The problem with our world these days is we don’t take time to get lost anymore, much less take a hike. Our world insists that we stay found – that we’re available 24/7 should someone need us – or need something from us. Our world insists that our behavior be the same every day – so the world can rely on us to play the role we’ve been assigned.
More often than not, we consent. We follow the rules, take the same route to work, do the same routine every day – get up, get dressed, go to work or school, or do our assigned tasks for the day, come home, eat dinner, watch a little TV, go to bed and do it all again the next day. In short, we willingly stay in our rutted, familiar road.
Straying from the path, or our assigned roles is forbidden. Most days we wouldn’t dream of getting lost or taking a hike – but this is precisely what we must do to encounter the blessings of the unfamiliar road. We must consent to get lost – to take a hike – to take the road not taken and see where it leads us, and open ourselves to whomever we may meet on this new, rarely trodden path.

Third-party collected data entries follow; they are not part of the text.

DFT results

DFT-PBEsol gives Pt$_{2}$GeSi in Pmn2$_{1}$ a density of 13.09 g/cm³, a mean NN distance of 2.460 Å, a unit cell dimension a of 3.639 Å, a b of 5.708 Å, a c lattice constant of 5.994 Å and a mean distance between the platinum site and the 10 closest atoms of 2.704 Å.
DFT-PBE predicts that Cu$_{3}$AgBr$_{4}$ in P-43m (biaxial ε$_{∥}$ = -2%, (001) plane) has a density of 5.084 g/cm³, a mean NN distance of 2.518 Å, a shortest center-to-vertex distance in the Ag coordination polyhedron of 2.697 Å, a d$_{max}$ from Ag to its first coordination shell of 2.697 Å and a perpendicular strain ε$_{⊥}$ along the (001) normal of 3.075 %.
DFT-PBE gives yttrium hexaboride in Pm-3m a density of 3.720 g/cm³, a mean NN distance of 1.826 Å, a unit cell dimension a of 4.094 Å and a mean distance between the yttrium site and the 24 closest atoms of 3.007 Å. Measurements on it find a density of 3.72 g/cm³ (cubic) and a = 4.104 Å.
DFT-PBE gives KCuIn in F-43m a density of 3.982 g/cm³, a mean NN distance of 3.088 Å, a unit cell dimension a of 7.132 Å and a mean distance between the copper site and the 8 closest atoms of 3.088 Å.
DFT-PBEsol predicts that NbVN2 in Ama2 has a density of 7.557 g/cm³, a mean NN distance of 2.101 Å, a unit cell dimension a of 5.322 Å, a b of 9.933 Å and a c lattice constant of 5.716 Å.
DFT-r2SCAN predicts that GeSSe in C2 has a density of 4.768 g/cm³, a mean NN distance of 2.464 Å, a unit cell dimension a of 12.21 Å, a b of 7.119 Å, a c lattice constant of 7.126 Å and a conventional unit cell angle β of 124.3 deg. Experiment gives GeSSe (α) a density of 4 g/cm³.
DFT-PBEsol predicts that Li$_{2}$SbNbO$_{6}$ in R-3 has a density of 5.125 g/cm³, a mean NN distance of 1.972 Å, a unit cell dimension a of 5.150 Å, a c lattice constant of 13.73 Å and a mean distance between the antimony site and the 6 closest atoms of 1.988 Å.
DFT-PBEsol predicts that Sc$_{5}$In$_{2}$N$_{7}$ in Immm (Immm ordering, 43% unlike pairs) has a density of 5.645 g/cm³, a mean NN distance of 2.235 Å, a unit cell dimension a of 3.205 Å, a b of 4.538 Å and a c lattice constant of 22.35 Å.
r2SCAN+D3(BJ) predicts that tin disulfide in I-42d has a density of 3.736 g/cm³, a mean NN distance of 2.405 Å, a unit cell dimension a of 5.622 Å, a c lattice constant of 10.28 Å and a shortest distance between tin and a neighbouring atom of 2.405 Å. Experiment gives SnS2 (α) a density of 4.5 g/cm³.
DFT-PBEsol gives NaBi3 in Pm-3m a density of 9.256 g/cm³, a mean NN distance of 3.454 Å, a unit cell dimension a of 4.885 Å and a mean distance between the bismuth site and the 12 closest atoms of 3.454 Å.
PBE+D3(BJ) gives CdSn$_{5}$O$_{6}$ in P4mm a density of 6.300 g/cm³, a mean NN distance of 2.232 Å, a unit cell dimension a of 3.889 Å, a c lattice constant of 13.98 Å and a mean distance between the cadmium site and the 4 closest atoms of 2.203 Å.
DFT-PBE predicts that SiGe$_{7}$ in P-43m (biaxial ε$_{∥}$ = -1.5%, (001) plane) has a density of 4.870 g/cm³, a mean NN distance of 2.442 Å, a shortest center-to-vertex distance in the Ge coordination polyhedron of 2.426 Å and a d$_{max}$ from Ge to its first coordination shell of 2.470 Å.
DFT-PBEsol predicts that perovskite potassium zinc fluoride (uniaxial [001] strain of +2%) has a density of 3.975 g/cm³, a mean NN distance of 2.196 Å, a shortest center-to-vertex distance in the F coordination polyhedron of 2.018 Å, a d$_{max}$ from F to its first coordination shell of 2.070 Å and an average lateral strain of -0.522 %. As measured, unstrained KZnF3 (cubic perovskite, Pm-3m) has a density of 4.024 g/cm³ (295 K, X-ray density).
DFT-PBEsol predicts that Hf$_{3}$TiGe$_{4}$ in Cmmm has a density of 9.685 g/cm³, a mean NN distance of 2.630 Å, a unit cell dimension a of 7.504 Å, a b of 10.62 Å, a c lattice constant of 3.761 Å and a mean distance between the germanium site and the 6 closest atoms of 2.656 Å.
DFT-PBE gives ScInAlN3 in Cm (Cm order with 29% unlike pairs) a density of 4.702 g/cm³, a mean NN distance of 1.985 Å, a unit cell dimension a of 5.928 Å, a b of 10.31 Å, a c lattice constant of 10.57 Å and a conventional unit cell angle β of 90.19 deg.
DFT-PBEsol gives HfSi4C5 in I-4 a density of 5.164 g/cm³, a mean NN distance of 1.915 Å, a unit cell dimension a of 7.066 Å, a c lattice constant of 4.520 Å and a mean distance between the hafnium site and the 4 closest atoms of 2.138 Å.
r2SCAN+rVV10 gives Sn2BiTaO6 in Pmm2 a density of 7.494 g/cm³, a mean NN distance of 2.052 Å, a unit cell dimension a of 3.844 Å, a b of 7.930 Å, a c lattice constant of 5.257 Å and a mean distance between the tin site and the 6 closest atoms of 2.508 Å.
DFT-r2SCAN gives C15 ZrV2 in Fd-3m a density of 6.498 g/cm³, a mean NN distance of 2.743 Å, a unit cell dimension a of 7.336 Å and a mean distance between the zirconium site and the 16 closest atoms of 3.075 Å. Measurements on it find a density of 6.4 g/cm³ and a = 7.439 Å (diffraction).
DFT-PBEsol gives CoPt2NiSi4 in Pm a density of 9.709 g/cm³, a mean NN distance of 2.330 Å, a unit cell dimension a of 5.293 Å, a b of 3.452 Å, a c lattice constant of 5.805 Å and a conventional unit cell angle β of 90.12 deg.
PBE+D3(BJ) gives PtNiS$_{2}$ in R3m a density of 8.359 g/cm³, a mean NN distance of 2.237 Å, a unit cell dimension a of 3.476 Å, a c lattice constant of 18.11 Å and a mean distance between the sulfur site and the 3 closest atoms of 2.237 Å.
DFT-PBEsol predicts that zinc-blende GaAs in F-43m has a density of 5.296 g/cm³, a mean NN distance of 2.451 Å, a unit cell dimension a of 5.661 Å and a mean distance between the arsenic site and the 4 closest atoms of 2.451 Å. As measured, GaAs (F-43m) has a density of 5.32 g/cm³ (semi-insulating) and a = 5.654 Å (zinc blende, 300 K).
DFT-PBE predicts that Mo4GaTe8 in F-43m (+1% biaxial strain in the (001) plane) has a density of 7.308 g/cm³, a mean NN distance of 2.651 Å, a shortest center-to-vertex distance in the Mo coordination polyhedron of 2.647 Å, a d$_{max}$ from Mo to its first coordination shell of 3.078 Å and a perpendicular strain ε$_{⊥}$ along the (001) normal of -0.758 %.
DFT-PBE gives GaAlNSb in P3m1 a density of 5.312 g/cm³, a mean NN distance of 2.276 Å, a unit cell dimension a of 3.165 Å, a c lattice constant of 16.76 Å and a mean distance between the nitrogen site and the 4 closest atoms of 1.935 Å.
PBE+D3(BJ) gives NaH$_{2}$N in P4$_{2}$/ncm a density of 1.759 g/cm³, a mean NN distance of 1.388 Å, a unit cell dimension a of 4.311 Å, a c lattice constant of 7.928 Å and a mean distance between the sodium site and the 8 closest atoms of 2.467 Å. In experiments on NaH2N (Fddd), the density is 1.37 g/cm³.
rVV10 gives GeBi$_{2}$S$_{2}$Te$_{2}$ in R3m a density of 6.554 g/cm³, a mean NN distance of 2.901 Å, a unit cell dimension a of 4.220 Å, a c lattice constant of 39.91 Å and a mean distance between the bismuth site and the 6 closest atoms of 3.122 Å.
DFT-PBEsol predicts that CaAl$_{2}$Si$_{2}$ in P4mm has a density of 2.134 g/cm³, a mean NN distance of 2.615 Å, a unit cell dimension a of 4.058 Å, a c lattice constant of 7.098 Å and a mean distance between the aluminum site and the 10 closest atoms of 2.841 Å.
DFT-PBEsol predicts that InScO$_{3}$ in R3m has a density of 5.393 g/cm³, a mean NN distance of 2.081 Å, a unit cell dimension a of 3.424 Å, a c lattice constant of 18.90 Å and a mean distance between the scandium site and the 5 closest atoms of 2.033 Å.
DFT-PBEsol predicts that FeNi in R-3m has a density of 8.846 g/cm³, a mean NN distance of 2.470 Å, a unit cell dimension a of 2.470 Å, a c lattice constant of 12.21 Å and a mean distance between the iron site and the 12 closest atoms of 2.477 Å. In the lab, FeNi (tetrataenite, P4/mmm) shows a density of 8.28 g/cm³.
PBE+D3(BJ) gives WReS$_{2}$Te$_{2}$ in P-6m2 a density of 9.619 g/cm³, a mean NN distance of 2.566 Å, a unit cell dimension a of 3.236 Å, a c lattice constant of 13.12 Å and a mean distance between the tungsten site and the 6 closest atoms of 2.428 Å.
DFT-PBEsol gives BiIn2GaO6 in R3 a density of 7.968 g/cm³, a mean NN distance of 2.076 Å, a unit cell dimension a of 5.515 Å, a c lattice constant of 14.35 Å and a mean distance between the bismuth site and the 6 closest atoms of 2.369 Å.
PBE+D3(BJ) gives BiAuH$_{2}$F$_{2}$ in R3m (remark: doubtful) a density of 8.092 g/cm³ and a mean NN distance of 2.134 Å.
PBE+D3(BJ) predicts that TaMoS$_{2}$Te$_{2}$ in P-6m2 has a density of 7.819 g/cm³, a mean NN distance of 2.596 Å, a unit cell dimension a of 3.369 Å, a c lattice constant of 12.88 Å and a mean distance between the molybdenum site and the 6 closest atoms of 2.708 Å.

Calculations on S_Ge on the film side of the a-Ti₀.₅₀(Si,Ge)0.50/Si₀.₅Ge₀.₅ contact (sample 22, site 1, neighbors: 4 Ti + 2 Ge + 1 Si) with r2SCAN (VASP, relaxed) yield a ΔE_seg (bulk reference) of -3.04 eV, an electron SBH shift of 0.0727 eV and a volume expansion caused by the dopant of -2.02 Å³.
With HSE06 (our DFT code, unrelaxed), we obtain for the indium dopant replacing silicon at site 3 of atomic plane 2 (coordinated by 4 Si) at the interface between silicon and amorphous Ti₀.₃₃Si₀.₆₇, sample 4 a ΔE_seg (bulk reference) of -0.721 eV and an electron SBH shift of 0.636 eV.
Calculations on the boron dopant replacing silicon at site 1 of atomic plane 5 (coordinated by 4 Si) at the interface between silicon and amorphous Ti₀.₅₀Si₀.₅₀, sample 14 with r2SCAN (VASP, relaxed) yield a ΔE_seg (bulk reference) of -0.699 eV, an electron SBH shift of 0.855 eV and a volume expansion caused by the dopant of -12.1 Å³.
Calculations on As for Ge in the film (site 7, with 8 Ti and 1 Si as neighbours) at a contact of amorphous Ti0.62(Si,Ge)0.38 on Si0.5Ge0.5, sample 1 with HSE06+SOC yield a ΔE_seg (bulk reference) of -1.49 eV and an electron SBH shift of 0.0119 eV.
Calculations on C for Ge in the film (site 24, with 7 Ti as neighbours) at a contact of amorphous Ti0.50(Si,Ge)0.50 on Si0.5Ge0.5, wide sample 6 with r2SCAN (our DFT code, on VASP's structure) yield a ΔE_seg (bulk reference) of -0.596 eV and an electron SBH shift of -0.0464 eV.
With r2SCAN (VASP, relaxed), we obtain for In substituting for Si in atomic plane 4 of the interface between amorphous Ti₀.₅₀(Si,Ge)0.50 and Si₀.₅Ge₀.₅ (site 1, coordinated by 2 Ge and 2 Si, sample 17) a ΔE_seg (bulk reference) of -0.326 eV, an electron SBH shift of 0.768 eV and a volume expansion caused by the dopant of 4.50 Å³.
With r2SCAN (VASP, relaxed), we obtain for the aluminum dopant replacing silicon at site 1 of atomic plane 2 (coordinated by 4 Si) at the interface between silicon and amorphous Ti₀.₃₃Si₀.₆₇, sample 2 a ΔE_seg (bulk reference) of -0.322 eV, an electron SBH shift of 0.173 eV and a volume expansion caused by the dopant of 2.25 Å³.
With r2SCAN (VASP, relaxed, force limit: 0.01), we obtain for the gallium dopant replacing silicon at site 1 of atomic plane 4 (coordinated by 4 Si) at the interface between silicon and amorphous Ti₀.₅₀Si₀.₅₀, sample 3 a ΔE_seg (bulk reference) of -0.869 eV, an electron SBH shift of 0.610 eV and a volume expansion caused by the dopant of 0.470 Å³.
With PET-MAD (a learned potential, unrelaxed), we obtain for the selenium dopant replacing silicon at site 1 of atomic plane 2 (coordinated by 4 Si) at the interface between silicon and amorphous Ti₀.₃₃Si₀.₆₇, sample 2 a ΔE_seg (bulk reference) of -0.66 eV.
Calculations on Sb for Si in plane 2 (site 4, with 2 Ti and 3 Si as neighbours) at a contact of amorphous Ti0.50Si0.50 on Si, sample 23 with r2SCAN (VASP, relaxed) yield a ΔE_seg (bulk reference) of -1.45 eV, an electron SBH shift of -0.222 eV and a volume expansion caused by the dopant of 8.14 Å³.
With HSE06+SOC, we obtain for Ga substituting for Si in atomic plane 2 of the interface between amorphous Ti₀.₅₀(Si,Ge)0.50 and Si₀.₅Ge₀.₅ (site 1, coordinated by 3 Ge and 1 Si, sample 4) a ΔE_seg (bulk reference) of -0.736 eV and an electron SBH shift of 0.198 eV.
With PET-MAD (a learned potential, unrelaxed), we obtain for arsenic substituted for silicon at site 6 (next to 4 Ti and 3 Si) in atomic layer 1 of wide sample 1 of an amorphous Ti₀.₅₀Si₀.₅₀ contact on silicon a ΔE_seg (bulk reference) of 0.0457 eV.
Calculations on the Se-doped a-Ti₀.₅₀(Si,Ge)0.50/Si₀.₅Ge₀.₅ interface (sample 2, dopant on Si site 4 in layer 1, coordination 4 Ti + 1 Ge + 2 Si) with r2SCAN (VASP, relaxed) yield a ΔE_seg (bulk reference) of -1.65 eV, an electron SBH shift of -0.0572 eV and a volume expansion caused by the dopant of 15.3 Å³.
Calculations on the sulfur dopant replacing silicon at site 1 of atomic plane 2 (coordinated by 4 Si) at the interface between silicon and amorphous Ti₀.₅₀Si₀.₅₀, sample 14 with HSE06+SOC yield a ΔE_seg (bulk reference) of -2.22 eV and an electron SBH shift of -0.0105 eV.
Calculations on P replacing Si in atomic layer 5 of the interface between amorphous Ti₀.₅₀(Si,Ge)0.50 and Si₀.₅Ge₀.₅ (site 3, coordinated to 1 Ge and 3 Si, wide sample 3) with HSE06+SOC yield a ΔE_seg (bulk reference) of -0.823 eV and an electron SBH shift of -0.457 eV.
Calculations on the Sn dopant occupying void site 1, surrounded by 1 Ti and 8 Si atoms, in the film of amorphous-Ti₀.₅₀Si₀.₅₀-on-Si contact sample 1 with PET-MAD (a learned potential, unrelaxed) yield a ΔE_seg (bulk reference) of 2.26 eV.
First-principles data

According to optB88-vdW//rev-vdW-DF2, CH3CH(O)CH2NCH2 adsorbed on Ni-terminated δ-Ni2Si(100) (axes b < a < c) (remark: the same calculation in rev-vdW-DF2 missed its lab check) has a formation energy w.r.t. CH4(g) + NH3(g) + H2O(g) + H2(g) of 2.76 eV.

First-principles data

When a shorted metal-ferroelectric-metal structure of Pca2_1 Hf₀.₅Zr₀.₅O₂(111) with Ru(0001) as top and bottom electrodes (6 cation planes thick, ordered alloy, hcp Ru strained to fit the film, abrupt single-domain model, polarization counted from cubic fluorite, at the interface that the polarization points away from) is calculated with r²SCAN+rVV10 (remark: not checked against measurements), the distance from the film's outermost cations to the electrode's first plane is 2.89 Å, the buckling of the electrode's first plane is 0.15 Å, the Bader charge of the nearer half of the electrode is 1.36 e/nm², the mean Bader charge of the film's outermost O is -1.24 e and the greatest height of the film's O beyond its outermost cations is 0.98 Å.
When a shorted capacitor of polar (Pca21) Hf0.5Zr0.5O2 (001) between W(110) electrodes (8 cation planes thick, ordered alloy, bcc W strained to fit the film, abrupt single-domain model, polarization counted from cubic fluorite, with 1/2 O added and 1/2 H added for each outermost cation at its top interface, polarized away from the top interface, at the interface that the polarization points toward) is calculated with r²SCAN+rVV10 (remark: not checked against measurements), the distance from the film's outermost cations to the electrode's first plane is 2.55 Å, the buckling of the electrode's first plane is 0.34 Å, the Bader charge of the nearer half of the electrode is -0.08 e/nm², the mean Bader charge of the film's outermost O is -1.26 e and the greatest height of the film's O beyond its outermost cations is 0.89 Å.
We ran r²SCAN+rVV10 on a shorted capacitor of wurtzite GaN (0001) between Mo-ended MoN(0001) electrodes (8 cation planes thick, NiAs-type MoN strained to fit the film, single domain, at the interface that the polarization points toward) (remark: not checked against measurements; an interface reacted; the film reconstructed here) and found that its distance from the film's outermost cations to the electrode's first plane is 2.47 Å, its buckling of the electrode's first plane is 0.06 Å, its Bader charge of the nearer half of the electrode is 7.96 e/nm², its mean Bader charge of the film's outermost N is -1.42 e and its greatest height of the film's N beyond its outermost cations is 1.09 Å.
We ran r²SCAN+rVV10 on a shorted capacitor of polar (Pca21) HfO2 (001) between Ni-ended NiSi2(001) electrodes (8 cation planes thick, fluorite-type NiSi2 strained to fit the film, abrupt single-domain model, polarization counted from cubic fluorite, at the interface that the polarization points away from) (remark: not checked against measurements; the electrode is strained by up to 6.7%) and found that its distance from the film's outermost cations to the electrode's first plane is 2.84 Å, its buckling of the electrode's first plane is 0.00 Å, its Bader charge of the nearer half of the electrode is 1.97 e/nm², its mean Bader charge of the film's outermost O is -1.23 e and its greatest height of the film's O beyond its outermost cations is 1.20 Å.
When a tetragonal P4mm BaTiO₃(001) slab between two Ni-terminated NiAl(001) contacts held at the same potential (16 cation planes thick, ending in TiO2 below and BaO above, CsCl-type NiAl strained to fit the film, abrupt single-domain model, polarized toward the top interface, reached by spontaneous reversal from the opposite polarity, at the interface that the polarization points toward) is calculated with r²SCAN+rVV10 (remark: not checked against measurements), the distance from the film's outermost cations to the electrode's first plane is 2.77 Å, the buckling of the electrode's first plane is 0.15 Å, the Bader charge of the nearer half of the electrode is -1.40 e/nm², the mean Bader charge of the film's outermost O is -1.24 e and the greatest height of the film's O beyond its outermost cations is -0.11 Å.
When a shorted capacitor of wurtzite Al0.67Sc0.33N (0001) between Rh(111) electrodes (8 cation planes thick, ordered alloy with zigzag chains of the rarer cation, fcc Rh strained to fit the film, abrupt single-domain model, at the interface that the polarization points away from) is calculated with r²SCAN+rVV10 (remark: not checked against measurements), the distance from the film's outermost cations to the electrode's first plane is 2.50 Å, the buckling of the electrode's first plane is 0.32 Å, the Bader charge of the nearer half of the electrode is 1.26 e/nm², the mean Bader charge of the film's outermost N is -1.87 e and the greatest height of the film's N beyond its outermost cations is 0.75 Å.
When (0001)-oriented WZ Al₀.₆₇Sc₀.₃₃N between two shorted SrRuO₃(001) electrodes terminated by SrO planes (8 cation planes thick, ordered alloy with zigzag chains of the rarer cation, cubic perovskite SrRuO3 strained to fit the film, abrupt single-domain model, polarity named as it started, at the interface that the polarization points toward) is calculated with r²SCAN+rVV10 (remark: not checked against measurements; the electrode is strained by up to 6.2%; the film didn't stay uniform, so its phase and any polarization are only the starting ones; an electrode reconstructed), the distance from the film's outermost cations to the electrode's first plane is 2.43 Å, the buckling of the electrode's first plane is 0.86 Å, the Bader charge of the nearer half of the electrode is -2.82 e/nm², the mean Bader charge of the film's outermost N is -2.23 e and the greatest height of the film's N beyond its outermost cations is 0.09 Å.
When a shorted FeCAP made of (001)-oriented Pca21 Hf₀.₅Zr₀.₅O₂ and (0001)-oriented, nitrogen-terminated MoN electrodes (8 cation planes thick, ordered alloy, NiAs-type MoN strained to fit the film, abrupt single-domain model, polarization counted from cubic fluorite, at the interface that the polarization points away from) is calculated with r²SCAN+rVV10 (remark: not checked against measurements; the electrode is strained by up to 8.1%; an electrode reconstructed; the film reconstructed here), the distance from the film's outermost cations to the electrode's first plane is 2.25 Å, the buckling of the electrode's first plane is 0.13 Å, the Bader charge of the nearer half of the electrode is -1.71 e/nm², the mean Bader charge of the film's outermost O is -0.82 e and the greatest height of the film's O beyond its outermost cations is 0.99 Å.
We ran r²SCAN+rVV10 on a short-circuited metal-ferroelectric-metal capacitor with (001)-oriented Pca21 Hf₀.₅Zr₀.₅O₂ and RhAl(110) electrodes (8 cation planes thick, ordered alloy, CsCl-type RhAl strained to fit the film, abrupt single-domain model, polarization counted from cubic fluorite, at the interface that the polarization points away from) (remark: not checked against measurements) and found that its distance from the film's outermost cations to the electrode's first plane is 2.77 Å, its buckling of the electrode's first plane is 0.56 Å, its Bader charge of the nearer half of the electrode is 4.27 e/nm², its mean Bader charge of the film's outermost O is -1.42 e and its greatest height of the film's O beyond its outermost cations is 1.71 Å.
When a shorted metal-ferroelectric-metal structure of Pca2_1 Hf₀.₅Zr₀.₅O₂(001) with Mo(110) as top and bottom electrodes (8 cation planes thick, ordered alloy, bcc Mo strained to fit the film, abrupt single-domain model, polarization counted from cubic fluorite, with 1/2 H added for each outermost cation at its top interface, polarized toward the top interface, at the interface that the polarization points toward) is calculated with r²SCAN+rVV10 (remark: not checked against measurements), the distance from the film's outermost cations to the electrode's first plane is 2.61 Å, the buckling of the electrode's first plane is 0.33 Å, the Bader charge of the nearer half of the electrode is 1.31 e/nm², the mean Bader charge of the film's outermost H is -0.51 e, the mean Bader charge of the film's outermost O is -1.26 e and the greatest height of the film's H beyond its outermost cations is 1.38 Å.
We ran r²SCAN+rVV10 on a slab of Pca2_1 Hf₀.₅Zr₀.₅O₂(111) in contact on both sides with the (111) surface of short-circuited rhodium electrodes (8 cation planes thick, ordered alloy, fcc Rh strained to fit the film, abrupt single-domain model, polarization counted from cubic fluorite, at the interface that the polarization points toward) (remark: not checked against measurements) and found that its distance from the film's outermost cations to the electrode's first plane is 2.74 Å, its buckling of the electrode's first plane is 0.18 Å, its Bader charge of the nearer half of the electrode is -1.14 e/nm², its mean Bader charge of the film's outermost O is -1.25 e and its greatest height of the film's O beyond its outermost cations is 0.78 Å.
When a shorted capacitor of polar (Pca21) Hf0.5Zr0.5O2 (111) between Pd(111) electrodes (6 cation planes thick, ordered alloy, fcc Pd strained to fit the film, abrupt single-domain model, polarization counted from cubic fluorite, at the interface that the polarization points toward) is calculated with r²SCAN+rVV10 (remark: not checked against measurements), the distance from the film's outermost cations to the electrode's first plane is 2.73 Å, the buckling of the electrode's first plane is 0.27 Å, the Bader charge of the nearer half of the electrode is -1.20 e/nm², the mean Bader charge of the film's outermost O is -1.25 e and the greatest height of the film's O beyond its outermost cations is 0.81 Å.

First-principles data

Crystal	Space group	System	Functional	Remark	Result
NbGe	No. 194	keeping the HfGe lattice	TM	-	density of electronic states g(E) within roughly 0.2 eV on either side of the Fermi level 0.991 states/eV per atom; ⟨vF⟩ 4.145 10⁵ m/s
CaSF	No. 12	-	HSEsol+SOC	without LO-TO splitting	highest optical phonon frequency at Γ 544 cm^-1
CaPt3P	No. 107	-	rev-vdW-DF2	-	ΔEf -0.85 eV/atom
HgScAu2Si2	P-6m2	+3% biaxial strain in the (0001) plane	r²SCAN+SOC	-	density of electronic states g(E) within roughly 0.2 eV on either side of the Fermi level 0.301 states/eV per atom; total energy per atom referenced to zero strain 18.57 meV atom⁻¹; average in-plane normal stress (+ tensile, − compressive) 5.150 GPa
Cd4ZnSTe4	R3m	-1.5% biaxial strain in the (11-20) plane	PBEsol	-	volume per atom 30.4 Å³/atom
MgZrNi4	No. 216	-	AM05	-	volume per atom 13.0 Å³/atom
Hf4RhPd	No. 123	-	r2SCAN	-	density 13.49 g/cc; average nearest-neighbor distance 2.851 Å; lattice constant a 3.250 Å; lattice parameter c 10.76 Å; average Pd-site bond length (12 nearest neighbors) 2.999 Å
LuCoIrGe2	No. 119	biaxially strained by -1.5% in the (001) plane	PET-OMat-S (machine-learned potential)	-	total energy per atom referenced to zero strain 5.763 meV atom⁻¹; average in-plane normal stress (+ tensile, − compressive) -3.814 GPa
B2CS	No. 122	-	SevenNet-l3i5 (machine-learned potential)	-	volume per atom 9.0 Å³/atom
In4S2Te3Se	P1	-	r2SCAN	-	density 4.976 g/cc; average nearest-neighbor distance 2.560 Å; lattice constant a 7.272 Å; b-axis length 7.378 Å; lattice parameter c 7.413 Å; mean interatomic distance between tellurium and its 3 nearest neighbouring atoms 2.833 Å
Fe6SbSi	No. 123	-	PBEsol	-	elastic stiffness coefficient c13 189.8 GPa; elastic stiffness coefficient c33 222.1 GPa; elastic stiffness coefficient c44 135.7 GPa; highest spin magnetic moment among all atomic sites 2.688 μB; Hill-averaged Poisson ratio 0.337; longitudinal sound velocity vl (polycrystalline) 6.003 km s⁻¹
Mg4HgZnO6	No. 164	-	PBEsol	without LO-TO splitting	highest optical phonon frequency at Γ 629 cm^-1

Not only do we need to get lost, or take a hike from time to time, we need to encourage others in our lives to do the same. So often, we expect those around us to stay on that familiar road, available to us 24/7, while we make a break for freedom . But getting lost, or taking a hike, is something we must allow others to do as well.
I invite you to get lost! Take a hike! Get off the beaten path from time to time and spend some time on unfamiliar roads. Take a right instead of a left – go down a road you’ve never traveled before – talk to someone you’ve been avoiding. Do something, anything, to break free from your predictable, comfortable patterns. Get outside your comfort zone and consent to paying attention to every step you take. Ask for directions instead of using your GPS and learn a little bit about the people around you that you usually pass without a thought.
When you get lost you’ll find your true home in the Holy is really all around you – and that will make you say: “Oh, Yeah!”